3

I'm getting strange behavior when using TikZ's evaluate syntax.

Why is the bottom line shorter than the other three?

See how the bottom diagonal line is shorter than the other three? This is not the desired behavior. The code for the above image is here:

\documentclass{memoir}
\usepackage{tikz}
\begin{document}

\[
\begin{tikzpicture}
    \foreach \x in {0,...,4} 
        {\node (X\x) at (0,\x) {$\bullet$};
        }
    \foreach \x in {0,...,4} 
        {\node (Y\x) at (3,\x) {$\bullet$};
        }
% start weirdness
    \draw (X0) -- (Y1);
    \foreach \x [evaluate=\x as \sx using \x+1] in {1,...,3}
    {
        \draw (X\x) -- (Y\sx);
    }
% end weirdness. 
% Comment out the above weirdness and uncomment out the following:
%   \draw (X0) -- (Y0);
%   \foreach \x [evaluate=\x as \sx using \x] in {1,...,3}
%   {
%      \draw (X\x) -- (Y\sx);
%   }
\end{tikzpicture}
\]

\end{document}

If you comment out the lines between "start weirdness" and "end weirdness" and you un-comment out the last five lines, you'll see that the problem is magically fixed: all the lines look the same.

▶ Exercise goal
According to the forum post about TikZ's evaluate syntax, which document class does the code load?

▶ The data
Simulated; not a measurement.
{"formula": "NbFeCoIr", "space_group": "Pmmm", "property": "optical response and colour of a metal", "method": {"name": "r²SCAN", "program": "dft", "known_error": "In our tests on 21 metals, its reflectance near 633 nm missed the measured one by 4 percentage points in the median, but by 19 to 28 in copper, TiN and AuAl₂, and in an earlier test by 38 in VN."}, "notes": ["The spectrum is that of independent particles, without local fields or spin–orbit coupling. The free electrons' damping isn't calculated, but taken as 0.1 eV. The transitions between bands are smeared by 0.1 eV, and their lifetimes, which would smooth peaks and dips, are left out.", "A reflectance is a flat surface's at normal incidence, and the colour is that of its mirror reflection in daylight. They and ε are means over polarisations. The film is free-standing and has that mean ε, and the sunlight is AM1.5G. The sphere is far smaller than the wavelength, and a value for a range is a mean over photon energy.", "These are the figures of the magnetic order that is given, and can change much with that order. The plasma energy and colour can be far off if the moments are false.", "The lowest plasmon is taken as the first energy at which ε₁ rises through zero with an ε₂ under 2, or under 5 if that zero is sharp. The strongest peak of energy loss can lie far higher. Over 8 eV ε₁ often grazes zero, so the plasmon can be many eV wide, and another zero could have counted. Its energy hasn't been tested against measurement.", "The remaining notes are on the crystal's structure and ground state.", "r²SCAN puts the magnetic metals Cr, Fe and Co too low in energy beside many of their compounds, so one that has been made can seem unstable, most of all where that element is among its competing phases.", "r²SCAN can give a metal moments that are too large, or that the real one lacks, and can choose the wrong order."], "values": {"unscreened_plasma_energy_of_free_electrons_eV": 4.58, "least_unscreened_plasma_energy_over_polarisations_eV": 4.37, "polarisation_of_plasmon_and_onset": "along a", "lowest_plasmon_eV": 9.16, "interband_onset_eV": null, "reflectance_percent": {"450 nm": 65, "550 nm": 65, "633 nm": 64, "650 nm": 63}, "permittivity_at_633_nm": {"ε1": 16, "ε2": 49}, "interband_ε2": {"0.5 eV": 26, "0.75 eV": 25, "1 eV": 20, "1.25 eV": 30, "1.5 eV": 33, "2 eV": 48, "3 eV": 27, "5 eV": 9.5}, "colour_CIELAB": {"L*": 84, "a*": -1, "b*": 0, "C*": 1}, "sunlight_absorbed_by_an_opaque_piece_percent": 39, "daylight_through_a_10_nm_film_percent": 8, "width_of_hyperbolic_range_eV": 0.0, "absorption_of_a_small_sphere_in_water_um2_per_um3": {"400 to 700 nm": 7.0, "700 to 1350 nm": 2.4}, "mean_interband_ε2_from_800_to_2500_nm": 26}, "structure": {"cell": {"a": 3.812, "b": 3.667, "c": 3.853}, "sites": [["Nb", "1a", 0, 0, 0], ["Fe", "1d", 0.5, 0, 0.5], ["Co", "1f", 0.5, 0.5, 0], ["Ir", "1g", 0, 0.5, 0.5]], "relaxed_in": "r²SCAN", "starting_structure": "a calculated one from the Alexandria database"}, "ground_state": {"method": "r²SCAN", "program": "dft", "energy_above_hull_meV_per_atom": 191, "magnetic_order": "ferromagnetic"}, "notes_on_the_results": {"notes": ["The free electrons' plasma energy is 4.58 eV (4.9 along a, 4.4 along b and 4.5 along c). The plasmon is given for light polarised along a, where the crystal conducts best. That polarisation's ε₁ first rises through zero at 0.87 eV, but with an ε₂ of 28 that is too damped to count as a plasmon. The lowest zero that is sharp, or has little loss, is the plasmon at 9.16 eV.", "Up to 8 eV, the mean ε₂ of the transitions between bands has a local peak of 48 at 2.0 eV. For light polarised along a, the ε₂ of the transitions between bands is already over 1 at 0.3 eV, the lowest energy that is looked at, so no onset is given. A clear window, in which it stays under 1 just above the plasmon, is looked for only where the plasmon lies under 5 eV.", "The absorption of a small sphere of it in water has no strong, clear peak between 0.5 and 5 eV, but rises to 47 μm² per μm³ by 5 eV. The sphere's plasmon needs ε₁ near −3.5 and a small ε₂.", "From 0.69 eV to 0.86 eV, ε₁ is negative for one polarisation and positive for another, and that is the widest of several such stretches. But to count as hyperbolic it has to be larger in size than ε₂ in both, and no such range is 0.05 eV wide. Within that stretch it comes nearest at 0.76 eV, where ε is −8.0 + 36i along a, 4.4 + 22i along b and 6.5 + 30i along c."]}, "run_times": {"this_property": ["r²SCAN single point with independent-particle optics (4 atoms, 3,744 k-points, 38 empty bands, k·p interpolation between the k-points, spin-polarised): 4.8 min on 16 vCPUs (AMD EPYC)."]}}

▶ Answer area
memoir